We are now more than a full year into the era of JWST, NASA’s flagship observatory and successor to the Hubble Space Telescope. Exoplanet characterization has historically been dominated by space-based facilities, and the new infrared capabilities of JWST are uncovering the atmospheres of exoplanets in an unprecedented way. The chemical signatures of planets are being actively probed and detected, with an array of new chemical species now detectable including oxygen, carbon and nitrogen-bering molecules. This opens up spectral constrains to the rich atmospheric chemistry ongoing in a wide range of planetary types, temperatures, and metallicities. In this talk, the speaker will discuss some of the outstanding questions in the exoplanet field and how the atmospheric chemistry can help address these questions. He will also present new transit and phase curve results from ongoing JWST programs, including a Neptune and Jupiter mass planet discussing the implications of the chemistry and atmospheric physics of these planets.
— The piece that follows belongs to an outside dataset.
First-principles data

In2GaAlSe6 (R3) was studied in MACE-MPA-0 (machine-learned potential) (remark: without LO-TO splitting), where its highest phonon wavenumber at q = 0 (without LO–TO splitting) equals 233 1/cm. Within PET-OMAD-S (machine-learned potential), GaInPSb (Pmm2) (+2% biaxial strain in the (001) plane, other dimensions held) (remark: without LO-TO splitting) is found to have a highest phonon wavenumber at q = 0 (without LO–TO splitting) of 280 1/cm.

David Sing is the Bloomberg Distinguished Professor of Astrophysics at the Johns Hopkins University, in the Departments of Physics and Astronomy as well as Earth and Planetary Sciences. David Sing is a worldwide expert of exoplanet science, with special interest in the detection and characterization of exoplanets, the physics and chemistry of their atmospheres, and comparative  exoplanetology studies. His research involves both observations and theoretical spectral retrieval modeling.He uses primarily  transit method data collected  by the Hubble Space Telescope and the James Webb Space Telescope to make transmission, emission and phase curve panchromatic measurements for planets from super-Earth to Neptune and Jupiter sizes.